_Problem description_
Using the records below, filter for lines that contain the string "coupling" and copy them out.

_Saved data entries_

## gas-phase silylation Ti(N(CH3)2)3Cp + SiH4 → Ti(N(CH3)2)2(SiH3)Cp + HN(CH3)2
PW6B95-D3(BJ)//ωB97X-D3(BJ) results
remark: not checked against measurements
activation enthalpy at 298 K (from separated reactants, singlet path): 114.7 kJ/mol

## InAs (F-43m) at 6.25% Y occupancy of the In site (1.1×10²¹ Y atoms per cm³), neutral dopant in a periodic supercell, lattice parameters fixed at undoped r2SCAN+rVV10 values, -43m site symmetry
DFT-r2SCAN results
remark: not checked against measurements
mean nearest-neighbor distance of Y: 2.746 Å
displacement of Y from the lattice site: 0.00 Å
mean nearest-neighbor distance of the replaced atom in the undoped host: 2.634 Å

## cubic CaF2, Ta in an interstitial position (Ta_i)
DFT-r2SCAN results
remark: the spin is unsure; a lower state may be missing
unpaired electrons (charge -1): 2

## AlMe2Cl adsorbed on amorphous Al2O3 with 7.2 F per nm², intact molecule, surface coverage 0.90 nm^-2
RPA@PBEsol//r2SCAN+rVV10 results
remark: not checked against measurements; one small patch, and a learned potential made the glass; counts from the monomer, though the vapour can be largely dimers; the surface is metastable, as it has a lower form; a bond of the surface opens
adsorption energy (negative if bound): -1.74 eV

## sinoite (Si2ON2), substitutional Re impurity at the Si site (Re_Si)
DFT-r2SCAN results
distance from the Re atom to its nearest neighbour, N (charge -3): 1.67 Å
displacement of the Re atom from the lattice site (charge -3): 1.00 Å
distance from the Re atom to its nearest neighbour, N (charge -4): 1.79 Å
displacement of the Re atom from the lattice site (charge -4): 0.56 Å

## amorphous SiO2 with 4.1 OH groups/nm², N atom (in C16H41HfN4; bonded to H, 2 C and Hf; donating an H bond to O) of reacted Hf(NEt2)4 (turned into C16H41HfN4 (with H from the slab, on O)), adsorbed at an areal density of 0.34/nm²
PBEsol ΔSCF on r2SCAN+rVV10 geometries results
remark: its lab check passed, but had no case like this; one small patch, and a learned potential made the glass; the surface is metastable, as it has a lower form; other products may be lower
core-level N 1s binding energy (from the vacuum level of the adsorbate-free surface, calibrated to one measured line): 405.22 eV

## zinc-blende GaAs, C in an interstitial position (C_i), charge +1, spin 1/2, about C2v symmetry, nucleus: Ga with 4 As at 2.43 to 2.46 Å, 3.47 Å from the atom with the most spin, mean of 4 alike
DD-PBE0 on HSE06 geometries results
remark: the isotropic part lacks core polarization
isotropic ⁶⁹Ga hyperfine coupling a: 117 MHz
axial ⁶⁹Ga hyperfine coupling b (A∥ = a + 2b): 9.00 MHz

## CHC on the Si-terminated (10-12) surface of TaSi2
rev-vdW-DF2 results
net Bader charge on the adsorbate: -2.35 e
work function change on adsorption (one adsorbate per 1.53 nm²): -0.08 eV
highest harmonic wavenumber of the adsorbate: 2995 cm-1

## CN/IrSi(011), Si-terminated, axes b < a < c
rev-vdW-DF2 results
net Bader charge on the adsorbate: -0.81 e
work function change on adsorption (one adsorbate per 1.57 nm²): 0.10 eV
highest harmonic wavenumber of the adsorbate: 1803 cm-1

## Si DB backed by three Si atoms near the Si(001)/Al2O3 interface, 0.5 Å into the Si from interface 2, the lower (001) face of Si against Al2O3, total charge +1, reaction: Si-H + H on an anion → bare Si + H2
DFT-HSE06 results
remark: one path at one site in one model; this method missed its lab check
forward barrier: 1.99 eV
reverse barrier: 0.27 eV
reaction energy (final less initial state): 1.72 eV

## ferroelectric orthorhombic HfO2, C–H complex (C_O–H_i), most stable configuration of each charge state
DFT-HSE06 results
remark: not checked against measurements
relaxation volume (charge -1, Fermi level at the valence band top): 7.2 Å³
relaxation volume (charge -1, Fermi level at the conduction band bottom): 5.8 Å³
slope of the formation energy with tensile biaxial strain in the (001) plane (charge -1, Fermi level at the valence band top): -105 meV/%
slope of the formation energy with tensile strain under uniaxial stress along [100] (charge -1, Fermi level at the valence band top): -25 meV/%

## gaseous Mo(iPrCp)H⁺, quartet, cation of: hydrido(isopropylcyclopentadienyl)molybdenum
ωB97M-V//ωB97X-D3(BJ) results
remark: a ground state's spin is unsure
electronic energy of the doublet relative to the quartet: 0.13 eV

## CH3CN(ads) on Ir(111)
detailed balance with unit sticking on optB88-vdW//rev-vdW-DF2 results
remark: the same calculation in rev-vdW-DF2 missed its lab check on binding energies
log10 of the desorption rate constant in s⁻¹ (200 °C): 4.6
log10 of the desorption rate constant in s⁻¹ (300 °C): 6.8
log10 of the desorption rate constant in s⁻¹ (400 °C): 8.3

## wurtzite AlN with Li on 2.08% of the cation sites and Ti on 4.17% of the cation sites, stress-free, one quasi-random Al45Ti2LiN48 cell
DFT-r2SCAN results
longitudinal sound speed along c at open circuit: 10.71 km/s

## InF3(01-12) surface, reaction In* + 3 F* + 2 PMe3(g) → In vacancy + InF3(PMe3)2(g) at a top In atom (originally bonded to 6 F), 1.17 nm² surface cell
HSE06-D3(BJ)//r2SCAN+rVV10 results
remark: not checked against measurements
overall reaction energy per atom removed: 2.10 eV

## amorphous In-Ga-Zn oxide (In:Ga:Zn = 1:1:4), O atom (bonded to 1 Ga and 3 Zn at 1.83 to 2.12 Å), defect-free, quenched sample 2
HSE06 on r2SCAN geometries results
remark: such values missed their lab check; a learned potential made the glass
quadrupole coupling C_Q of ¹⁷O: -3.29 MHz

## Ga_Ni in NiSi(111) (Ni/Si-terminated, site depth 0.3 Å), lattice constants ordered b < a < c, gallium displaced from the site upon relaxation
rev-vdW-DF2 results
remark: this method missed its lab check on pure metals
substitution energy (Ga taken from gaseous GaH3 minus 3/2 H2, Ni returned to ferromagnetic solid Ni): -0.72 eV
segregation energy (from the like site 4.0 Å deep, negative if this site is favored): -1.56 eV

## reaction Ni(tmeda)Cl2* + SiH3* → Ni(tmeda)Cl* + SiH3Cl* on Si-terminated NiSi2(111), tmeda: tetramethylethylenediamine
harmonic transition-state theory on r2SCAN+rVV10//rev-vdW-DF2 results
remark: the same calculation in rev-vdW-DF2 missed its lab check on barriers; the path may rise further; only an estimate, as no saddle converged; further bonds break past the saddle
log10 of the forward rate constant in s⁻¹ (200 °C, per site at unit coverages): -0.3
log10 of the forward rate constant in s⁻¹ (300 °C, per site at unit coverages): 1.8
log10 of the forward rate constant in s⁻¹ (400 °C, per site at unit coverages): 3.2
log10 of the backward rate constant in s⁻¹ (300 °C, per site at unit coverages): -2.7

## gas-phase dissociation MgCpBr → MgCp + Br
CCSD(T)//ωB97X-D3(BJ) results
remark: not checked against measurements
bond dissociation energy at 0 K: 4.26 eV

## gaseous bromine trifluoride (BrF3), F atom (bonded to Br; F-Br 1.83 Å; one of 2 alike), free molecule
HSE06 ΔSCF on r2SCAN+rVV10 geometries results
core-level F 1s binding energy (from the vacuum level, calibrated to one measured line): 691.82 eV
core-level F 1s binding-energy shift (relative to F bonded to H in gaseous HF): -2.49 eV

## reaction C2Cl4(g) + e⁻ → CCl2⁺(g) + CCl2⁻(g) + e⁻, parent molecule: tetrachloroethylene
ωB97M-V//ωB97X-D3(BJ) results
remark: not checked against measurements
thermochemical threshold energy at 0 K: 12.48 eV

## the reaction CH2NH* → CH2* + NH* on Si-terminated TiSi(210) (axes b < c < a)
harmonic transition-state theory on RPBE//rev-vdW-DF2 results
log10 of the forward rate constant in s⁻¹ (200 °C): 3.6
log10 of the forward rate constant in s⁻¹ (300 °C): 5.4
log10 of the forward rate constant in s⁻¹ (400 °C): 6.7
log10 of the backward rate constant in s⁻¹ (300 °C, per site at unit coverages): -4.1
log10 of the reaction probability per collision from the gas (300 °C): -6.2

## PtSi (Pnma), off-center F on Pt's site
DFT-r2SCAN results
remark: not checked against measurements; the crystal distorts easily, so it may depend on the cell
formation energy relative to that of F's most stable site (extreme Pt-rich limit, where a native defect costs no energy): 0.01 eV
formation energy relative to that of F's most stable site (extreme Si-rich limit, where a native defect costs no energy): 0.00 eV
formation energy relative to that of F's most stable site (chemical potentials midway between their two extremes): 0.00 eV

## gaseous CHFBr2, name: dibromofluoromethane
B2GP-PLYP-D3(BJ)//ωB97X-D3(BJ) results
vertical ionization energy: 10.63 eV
...
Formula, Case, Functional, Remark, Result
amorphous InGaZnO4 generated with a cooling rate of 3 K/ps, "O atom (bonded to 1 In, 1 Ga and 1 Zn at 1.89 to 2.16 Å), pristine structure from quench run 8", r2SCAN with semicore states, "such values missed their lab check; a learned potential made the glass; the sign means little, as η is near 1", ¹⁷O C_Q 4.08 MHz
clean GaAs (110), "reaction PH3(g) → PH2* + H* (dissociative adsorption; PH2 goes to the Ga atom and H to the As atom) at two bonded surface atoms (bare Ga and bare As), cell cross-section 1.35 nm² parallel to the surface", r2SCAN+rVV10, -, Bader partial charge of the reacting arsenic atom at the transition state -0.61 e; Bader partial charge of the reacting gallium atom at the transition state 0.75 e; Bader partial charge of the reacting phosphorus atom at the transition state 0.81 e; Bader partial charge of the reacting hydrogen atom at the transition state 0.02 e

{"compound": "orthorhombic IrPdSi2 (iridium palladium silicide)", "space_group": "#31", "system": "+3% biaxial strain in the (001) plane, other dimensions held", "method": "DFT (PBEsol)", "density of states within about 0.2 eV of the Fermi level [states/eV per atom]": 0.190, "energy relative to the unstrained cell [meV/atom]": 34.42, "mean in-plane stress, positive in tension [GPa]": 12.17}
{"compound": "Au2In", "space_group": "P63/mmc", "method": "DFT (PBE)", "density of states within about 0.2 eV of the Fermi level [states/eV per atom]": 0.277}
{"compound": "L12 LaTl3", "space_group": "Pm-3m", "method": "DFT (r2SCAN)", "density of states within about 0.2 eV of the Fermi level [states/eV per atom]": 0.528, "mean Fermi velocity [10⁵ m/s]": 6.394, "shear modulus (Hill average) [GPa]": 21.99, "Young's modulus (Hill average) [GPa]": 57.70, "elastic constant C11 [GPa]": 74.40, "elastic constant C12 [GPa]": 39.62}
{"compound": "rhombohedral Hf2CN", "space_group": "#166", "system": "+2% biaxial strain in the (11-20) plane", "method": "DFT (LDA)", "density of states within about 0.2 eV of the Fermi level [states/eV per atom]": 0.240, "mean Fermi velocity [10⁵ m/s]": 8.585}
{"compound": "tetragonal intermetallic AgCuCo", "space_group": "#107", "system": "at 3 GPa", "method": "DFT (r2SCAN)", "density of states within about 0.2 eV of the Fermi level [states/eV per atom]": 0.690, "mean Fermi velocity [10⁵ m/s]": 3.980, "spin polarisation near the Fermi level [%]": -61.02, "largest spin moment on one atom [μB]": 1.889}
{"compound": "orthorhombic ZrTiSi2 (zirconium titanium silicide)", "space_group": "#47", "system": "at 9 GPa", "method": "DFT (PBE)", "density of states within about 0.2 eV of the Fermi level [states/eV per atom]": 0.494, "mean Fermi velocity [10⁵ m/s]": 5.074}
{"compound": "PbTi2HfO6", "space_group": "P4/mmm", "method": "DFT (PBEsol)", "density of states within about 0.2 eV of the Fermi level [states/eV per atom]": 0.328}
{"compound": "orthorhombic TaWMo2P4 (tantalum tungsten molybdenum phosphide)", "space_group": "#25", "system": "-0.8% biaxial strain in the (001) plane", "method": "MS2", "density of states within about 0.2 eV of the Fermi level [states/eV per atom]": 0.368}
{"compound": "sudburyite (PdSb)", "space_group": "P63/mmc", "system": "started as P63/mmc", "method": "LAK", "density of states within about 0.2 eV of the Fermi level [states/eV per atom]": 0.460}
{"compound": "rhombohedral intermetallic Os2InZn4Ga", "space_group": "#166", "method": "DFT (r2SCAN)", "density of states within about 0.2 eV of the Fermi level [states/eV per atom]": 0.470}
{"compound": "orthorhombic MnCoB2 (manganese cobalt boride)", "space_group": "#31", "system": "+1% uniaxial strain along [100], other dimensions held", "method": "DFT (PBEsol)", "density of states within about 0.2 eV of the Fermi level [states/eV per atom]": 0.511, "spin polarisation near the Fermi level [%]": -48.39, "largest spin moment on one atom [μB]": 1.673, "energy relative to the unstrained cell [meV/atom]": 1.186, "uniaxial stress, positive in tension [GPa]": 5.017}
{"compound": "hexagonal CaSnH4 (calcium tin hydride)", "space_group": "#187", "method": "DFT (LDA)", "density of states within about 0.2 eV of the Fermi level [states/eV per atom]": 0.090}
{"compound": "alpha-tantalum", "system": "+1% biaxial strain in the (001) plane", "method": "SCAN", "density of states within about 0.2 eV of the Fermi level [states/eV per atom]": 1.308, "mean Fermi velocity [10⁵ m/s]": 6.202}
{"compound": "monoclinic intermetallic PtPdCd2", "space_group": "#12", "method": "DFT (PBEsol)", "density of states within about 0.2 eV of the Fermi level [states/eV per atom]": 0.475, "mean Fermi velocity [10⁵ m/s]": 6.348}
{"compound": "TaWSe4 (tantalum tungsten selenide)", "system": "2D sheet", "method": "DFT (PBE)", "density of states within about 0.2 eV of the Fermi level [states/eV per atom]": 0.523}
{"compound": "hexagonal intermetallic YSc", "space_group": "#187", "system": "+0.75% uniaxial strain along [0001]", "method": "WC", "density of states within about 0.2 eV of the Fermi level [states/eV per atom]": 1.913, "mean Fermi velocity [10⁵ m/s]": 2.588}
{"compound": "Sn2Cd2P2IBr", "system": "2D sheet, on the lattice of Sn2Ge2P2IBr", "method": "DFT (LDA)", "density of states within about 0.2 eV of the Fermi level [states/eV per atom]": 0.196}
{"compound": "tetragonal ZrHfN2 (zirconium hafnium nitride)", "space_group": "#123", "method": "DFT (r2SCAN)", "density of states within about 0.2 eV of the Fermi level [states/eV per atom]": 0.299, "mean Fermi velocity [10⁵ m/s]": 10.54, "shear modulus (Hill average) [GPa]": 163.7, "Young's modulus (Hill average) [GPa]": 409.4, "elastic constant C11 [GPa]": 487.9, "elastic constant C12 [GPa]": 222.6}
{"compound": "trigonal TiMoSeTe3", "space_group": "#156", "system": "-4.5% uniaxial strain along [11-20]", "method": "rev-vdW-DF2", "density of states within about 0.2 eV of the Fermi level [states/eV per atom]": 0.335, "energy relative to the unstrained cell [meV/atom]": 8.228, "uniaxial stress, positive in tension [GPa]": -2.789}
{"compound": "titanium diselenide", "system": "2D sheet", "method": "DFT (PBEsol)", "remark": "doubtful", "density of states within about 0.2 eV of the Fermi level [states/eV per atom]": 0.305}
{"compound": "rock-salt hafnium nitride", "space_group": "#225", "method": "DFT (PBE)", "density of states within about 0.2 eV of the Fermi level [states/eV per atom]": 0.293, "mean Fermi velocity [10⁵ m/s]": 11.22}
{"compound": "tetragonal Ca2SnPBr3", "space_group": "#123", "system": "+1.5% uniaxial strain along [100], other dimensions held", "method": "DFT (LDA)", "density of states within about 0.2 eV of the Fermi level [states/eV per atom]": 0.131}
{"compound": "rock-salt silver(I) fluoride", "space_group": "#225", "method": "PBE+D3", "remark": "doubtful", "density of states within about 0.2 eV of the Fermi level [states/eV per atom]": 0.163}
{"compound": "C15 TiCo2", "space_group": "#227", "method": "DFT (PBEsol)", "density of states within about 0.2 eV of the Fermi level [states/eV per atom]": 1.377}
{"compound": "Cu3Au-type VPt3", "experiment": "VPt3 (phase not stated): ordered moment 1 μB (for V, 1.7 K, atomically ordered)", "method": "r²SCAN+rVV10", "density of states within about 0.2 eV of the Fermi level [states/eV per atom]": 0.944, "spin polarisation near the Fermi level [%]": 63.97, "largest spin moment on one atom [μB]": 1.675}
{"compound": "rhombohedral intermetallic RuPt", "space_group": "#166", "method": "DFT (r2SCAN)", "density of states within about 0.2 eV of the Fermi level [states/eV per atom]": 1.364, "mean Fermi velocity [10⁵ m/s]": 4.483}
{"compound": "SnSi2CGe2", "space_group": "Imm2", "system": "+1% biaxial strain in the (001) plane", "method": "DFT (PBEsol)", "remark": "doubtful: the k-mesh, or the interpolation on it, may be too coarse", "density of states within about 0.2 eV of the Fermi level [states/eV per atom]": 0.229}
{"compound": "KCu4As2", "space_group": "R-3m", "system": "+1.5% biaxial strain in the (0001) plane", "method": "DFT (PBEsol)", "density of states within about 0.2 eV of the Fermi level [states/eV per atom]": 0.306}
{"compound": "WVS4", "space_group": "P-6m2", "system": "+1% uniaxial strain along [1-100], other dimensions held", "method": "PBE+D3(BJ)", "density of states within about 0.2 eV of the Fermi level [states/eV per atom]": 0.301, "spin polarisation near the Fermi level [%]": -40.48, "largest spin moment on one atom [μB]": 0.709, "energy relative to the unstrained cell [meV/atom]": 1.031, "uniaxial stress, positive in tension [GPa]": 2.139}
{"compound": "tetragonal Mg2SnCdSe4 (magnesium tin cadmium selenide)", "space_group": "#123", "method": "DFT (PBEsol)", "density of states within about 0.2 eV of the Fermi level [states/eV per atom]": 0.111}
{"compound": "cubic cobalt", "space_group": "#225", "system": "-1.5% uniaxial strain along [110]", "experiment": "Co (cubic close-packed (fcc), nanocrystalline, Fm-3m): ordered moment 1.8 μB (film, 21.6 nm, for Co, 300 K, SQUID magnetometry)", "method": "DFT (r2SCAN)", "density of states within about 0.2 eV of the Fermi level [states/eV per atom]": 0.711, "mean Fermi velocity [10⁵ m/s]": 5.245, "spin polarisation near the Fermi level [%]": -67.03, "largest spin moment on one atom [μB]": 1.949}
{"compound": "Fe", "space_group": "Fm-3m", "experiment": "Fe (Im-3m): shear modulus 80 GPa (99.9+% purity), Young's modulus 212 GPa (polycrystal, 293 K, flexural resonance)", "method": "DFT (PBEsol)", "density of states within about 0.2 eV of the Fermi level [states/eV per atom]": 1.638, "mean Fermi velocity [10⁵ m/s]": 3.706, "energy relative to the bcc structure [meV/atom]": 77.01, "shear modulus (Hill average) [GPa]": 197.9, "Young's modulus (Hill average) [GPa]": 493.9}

_Answer to this exercise_
isotropic ⁶⁹Ga hyperfine coupling a: 117 MHz
axial ⁶⁹Ga hyperfine coupling b (A∥ = a + 2b): 9.00 MHz
quadrupole coupling C_Q of ¹⁷O: -3.29 MHz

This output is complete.